The Tour has learned that Scottish actor Hamish Wilson died yesterday (March 28) aged 77. What makes this notable, particularly for fans whose breadth of Doctor Who knowledge is understandingly incomplete, is still Wilson has one of charmingly odd and quirky Doctor Who resumes one could ever hope for.
In the 60’s when an average of 42 episodes of the show were cranked out, it was not uncommon for the regulars would take a week or two off in-season. Their appearances in the show during their absence would be minimized by either pre-taping their segments or by shunting them off-screen entirely with little said to highlight their absence. Our favorite solution to this would be to have someone put in jail for a spell, only to be set free in time for episode 4. But these were planned, scripted solutions necessary for the maintenance of the overall enterprise.

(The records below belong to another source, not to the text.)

Ga 3.846 5.882 7.543
Se 2.04 -7.518 8.172
Se 2.532 -1.391 8.259
Se 2.035 4.414 8.281
Ga 0.157 -6.101 8.726
Ga 0.437 -0.234 8.713
Ga 0.129 5.869 8.732
Te -3.413 -1.136 9.039
Se 4.769 1.584 9.008
Se -0.363 -2.392 9.237
Ag 2.765 2.673 10.235
Ag 2.852 -3.395 10.359
Te 0.566 1.238 10.852
Te 0.662 7.225 10.861
Te 0.59 -4.821 10.962
Ag -2.064 -2.018 11.277
Ag 5.129 0.42 11.293
Ag -4.638 -0.452 11.429
Ag -1.444 3.027 11.408
Se 3.087 4.279 12.231
Se -3.308 -4.269 12.269
Se 2.968 -1.551 12.41
Se -3.355 1.458 12.443
Ga 1.192 -6.315 12.951
Ga 1.128 -0.131 13.002
Ga 1.301 5.861 13.091
Se -0.869 -1.412 13.543
Se -0.705 4.442 13.459
Se -0.871 -7.272 13.673
Ga -2.646 -5.759 14.044
Ga -2.033 6.4 14.061
Ga -2.739 -0.05 14.252
Se 1.751 -4.617 14.629
Se 1.729 1.507 14.697
Ag -0.206 -3.07 15.496
Ag -0.216 3.099 15.66
Ag 2.292 0.25 16.913
Se 0.394 -1.531 17.553

One interstitial Te atom (Ag12Ga12Se18Te7, charge -1, atomic moments summing to 0.7 μB), loosely relaxed in r2SCAN+rVV10:
49
Lattice="3.4959 -9.0156 5.4148 3.4959 9.0156 5.4148 -5.6373 0 10.9196" pbc="T T T"
Se 1.199 4.451 3.746
Se 1.134 -1.628 3.925
Ag -0.827 -0.136 4.806
Te 2.616 6.793 5.394
Te 3.504 -4.702 5.482
Te 3.384 1.368 5.495
Ag 1.27 3.267 6.047
Ag 1.558 -2.892 6.249
Se -0.414 1.36 6.919
Ga 4.257 -0.116 7.435
Ga 3.89 5.899 7.532
Ga 3.902 -6.145 7.678
Se 2.023 -7.551 8.213
Se 2.447 -1.443 8.25
Se 2.047 4.486 8.284
Ga 0.378 -0.226 8.579
Ga 0.149 -6.126 8.697
Ga 0.125 5.894 8.715
Se -0.698 -2.365 8.98
Se 4.724 1.532 9.138
Te -3.178 -0.674 9.318
Ag 2.539 2.559 10.104
Ag 2.727 -3.359 10.336
Te 0.37 1.152 10.798
Te 0.441 -4.724 10.882
Te 0.571 7.28 10.868
Ag -2.097 -2.153 11.377
Ag 5.087 0.283 11.388
Ag -1.477 3.164 11.49
Ag -4.707 -0.352 11.601
Se 3.234 4.138 12.06
Se -3.317 -4.361 12.33
Se 3.011 -1.56 12.354
Se -3.301 1.51 12.609
Ga 1.424 5.595 12.683
Ga 1.182 -6.217 12.849
Ga 1.118 -0.187 12.912
Se -0.899 -7.242 13.483
Se -0.606 4.581 13.54
Se -0.817 -1.483 13.603
Ga -1.611 6.721 14.112
Ga -2.692 -5.832 14.152
Ga -2.673 -0.084 14.328
Se 1.682 1.517 14.546
Se 1.786 -4.626 14.607
Ag -0.094 -3.06 15.608
Ag -0.224 3.047 15.683
Ag 2.1 0.326 16.772
Se 0.45 -1.524 17.693

One interstitial Ga atom (Ag12Ga13Se18Te6, charge +3), relaxed in r2SCAN+rVV10:
49
Lattice="3.4959 -9.0156 5.4148 3.4959 9.0156 5.4148 -5.6373 0 10.9196" pbc="T T T"
Se 1.177 4.413 3.816
Se 1.149 -1.664 3.955
Ag -0.841 -0.142 4.711
Te 3.481 7.399 5.462
Ag 1.67 -3.098 6.085
Ag 1.362 2.891 6.304
Se -0.604 1.312 6.924
Se -0.36 -4.536 6.979
Ga 4.047 -6.382 7.53
Ga 3.782 -3.053 7.538
Ga 3.974 0.187 7.529
Ga 4.002 5.901 7.53
Se 2.054 4.611 8.093
Se 2.056 -7.503 8.181
Se 2.103 -1.281 8.161
Ga 0.152 -6.114 8.758
Ga -0.124 -0.047 8.834
Ga 0.123 5.886 8.756
Se -1.624 4.322 9.322
Se -1.759 -1.666 9.376
Se 4.59 1.551 9.38
Ag -3.611 0.038 10.15
Ag 2.694 -2.895 10.237
Ag 2.656 3.204 10.185
Te 0.697 -4.663 10.833
Te 0.74 1.316 10.833
Te 0.54 7.317 10.88
Ag 4.904 0.06 11.523
Ag -1.38 2.908 11.538
Ag -1.284 -2.95 11.617
Se 3.041 -1.555 12.438
Se -3.227 1.278 12.457
Ga 1.158 -6.114 12.923
Ga 1.233 5.889 12.919
Ga 1.19 -0.109 12.963
Se -0.683 4.517 13.514
Se -0.805 -7.415 13.592
Se -0.701 -1.439 13.643
Ga -2.753 -6.101 14.085
Ga -2.654 -0.202 14.284
Ga -2.421 5.884 14.349
Se 1.763 1.492 14.688
Ag 0.14 -2.927 15.576
Ag -0.095 3.113 15.635
Te -1.871 -4.819 16.32
Te -2.176 1.436 16.259
Ag 2.173 0.185 16.896
Se 0.227 4.507 17.82
Se 0.073 -1.608 17.967

Se in place of one Ag atom (Ag11Ga12Se19Te6, charge +1), loosely relaxed in r2SCAN+rVV10:
48
Lattice="3.4959 -9.0156 5.4148 3.4959 9.0156 5.4148 -5.6373 0 10.9196" pbc="T T T"
Se 0.964 -1.56 3.702
Se 1.137 4.412 3.836
Se -1.309 0.509 5.232
Te 3.459 -4.71 5.394
Te 3.435 1.265 5.36
Ag 1.442 -2.88 5.872
Ag 1.42 2.994 6.048
Se -0.346 -4.547 7.037
Se -0.448 1.512 7.302
Ga 4.106 5.806 7.437
Ga 4.071 -6.151 7.473
Ga 3.995 -0.104 7.495
Se 2.112 -7.504 8.042
Se 2.091 -1.507 8.051
Se 2.116 4.526 8.09
Ga 0.262 5.919 8.688
Ga 0.206 -6.173 8.774
Ga 0.245 -0.282 8.936
Se 4.576 1.44 9.27
Se -1.707 -1.584 9.433
Se -1.653 4.582 9.425
Ag 2.782 -2.901 10.154
Ag 2.738 3.146 10.23
Ag -3.659 0.053 10.268
Te 0.81 -4.72 10.862
Te 0.78 1.301 10.903
Te 0.634 7.337 10.975
Ag 4.988 -0.021 11.39
Ag -1.294 2.986 11.493
Ag -1.285 -3.098 11.573
Se 3.066 -1.546 12.401
Se -3.207 1.43 12.44
Ga 1.186 -0.135 13.027
Ga 1.134 -5.977 13.105
Ga 1.305 5.851 13.098
Se -0.7 4.577 13.515
Se -0.705 -7.432 13.631
Se -0.754 -1.466 13.567
Ga -2.675 -6.167 14.218
Ga -2.732 -0.21 14.187
Ga -2.647 5.864 14.182
Se 1.816 1.433 14.761
Ag -0.183 2.983 15.55
Ag -0.191 -2.924 15.661
Te -2.124 7.257 16.282
Ag 2.045 0.095 17.005
Se 0.268 4.317 17.79
Se 0.202 -1.572 17.867

Se in place of one Ag atom (Ag11Ga12Se19Te6, charge +2, atomic moments summing to 0.7 μB), loosely relaxed in r2SCAN+rVV10:
48
Lattice="3.4959 -9.0156 5.4148 3.4959 9.0156 5.4148 -5.6373 0 10.9196" pbc="T T T"
Se 1.213 -1.782 3.603
Se -0.403 -0.563 5.329
Te 3.377 -4.583 5.393
Te 3.272 1.325 5.391
Te 3.391 7.339 5.357
Ag 1.213 3.099 6.042
Ag 1.357 -2.744 6.059
Se -0.372 -4.573 6.976
Se -0.553 1.395 7.112
Ga 3.913 5.688 7.26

When Frazer Hines came down with chicken pox after production on episode one of The Mind Robber a solution needed to be found quickly. Fortunately for everyone involved The Mind Robber was a story based on storytelling and imagination and ideally suited for a quick, if amusing mid-story change.
When Jamie was frozen in place during an attack, the Doctor to unfreeze him comes a board of cut-out facial features and a blank face to put them one, and of course he gets it wrong. Enter Hamish Wilson.
“I had a phone call from my agent saying they had a job for me. I was working in a job in central London which involved shifting old furniture out of offices and putting new furniture in, and erecting it. The deal was, if I had to go to an audition, I could go away, and this was to go to the rehearsal room – I think it was a church hall – and I would be recording a Doctor Who the following day. It was very good news as it was ‘proper’ work, as opposed to furniture shifting, as I was pretty good at it and fairly nifty with a screwdriver!”
“Frazer Hines had got chickenpox and one of the thing you mustn’t do is enter industrial premises if you’ve got rubella, because there may well be women who are pregnant, and don’t know it, and rubella can damage the foetus. So Fraser couldn’t go in, and they were literally recording the following day, so I went off and spent a complete day doing nothing but blocking, and being shown the moves in various scenes in which Jamie appeared. Patrick Troughton was lovely. He was an actor I’d always admired.”
“It was a remarkable thing to do. Both Patrick and Wendy, who I had most of my scenes with, were so supportive of me as the pig-in-the-middle doing that first episode, and having to get it done so quick. It was great fun working with them, the guest cast, and all of the crew, they really were tremendous.”
Wilson appeared in episodes 2 and 3 before Hines was cleared for work. The process is restoring Jamie was reversed and the story went on. For years we here at the Tour had heard that Wilson was Frazer Hines’ cousin, so the substitution would have made even more sense, but that simply wasn’t the case. Instead it’s just an amusing footnote in the tapestry of Doctor Who.